You define matching rules in your ElastiService. When a request arrives and the service is at zero replicas, the resolver checks these rules first. A match returns your configured response immediately. No scale-up. The pod stays at zero.

probeResponse:
  - method: GET
    path:
      type: PathPrefix
      value: /healthz
    response:
      status: 200
      body: '{"ok":true}'

Rules can match on HTTP method, path (exact, prefix, or regex), headers, and query parameters — all ANDed together. First match wins. If nothing matches, normal behavior applies: the request queues and triggers scale-up.

flowchart TD
    REQ[Request arrives\nProxy mode active] --> CHECK{Check probe rules}

    CHECK -->|Match| SYNTH[Return synthetic response\n200 OK — pod stays at zero]
    CHECK -->|No match| QUEUE[Queue request\nNotify operator]

    QUEUE --> SCALE[Scale up pod]
    SCALE --> FWD[Forward to live pod]

What this means in practice¶

An important architectural point: ProbeResponse rules only apply when the resolver is active — that is, when your service is at zero replicas. The moment your service has live pods, KubeElasti switches to serve mode and the resolver exits the request path entirely. No overhead, no interception, no latency penalty when traffic is actually flowing.

This matters most for workloads where genuine idle time is expensive to miss: GPU inference pods, enterprise licensed software charged per running instance, and internal developer tools that mostly sit unused between working hours.

Setting it up¶

After installing KubeElasti, add a probeResponse block to your ElastiService. The best first step is to audit your health check sources — your cloud load balancer configuration, Kubernetes ingress annotations, and any uptime monitoring — and create a matching rule for each. For most services, a single PathPrefix: /health rule covers everything.

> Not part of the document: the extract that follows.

Calculations on RbKNaTlF$_{6}$ (space group P2$_{1}$) with HSEsol yield a calculated minimum vertical gap between the valence and conduction bands of 5.83 eV, a calculated band gap with SOC of 5.69 eV, a D$_{calc}$ of 4.43 g/cm^3 and an E$_{hull}$ (compound itself excluded from the hull) of 42 meV/atom.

Full configuration reference: kubeelasti.dev/src/install/configure-elastiservice/#3-proberesponse

Key takeaways¶

Idle services still cost money because health checks keep waking them up. KubeElasti scales pods to zero when real traffic stops and queues requests on the way back up, but health checks were triggering that scale-up even with no real user demand. ProbeResponse returns a configured synthetic response for matched probe paths, keeping pods at zero. And since the resolver only intercepts traffic during proxy mode, there is zero overhead once your pods are running.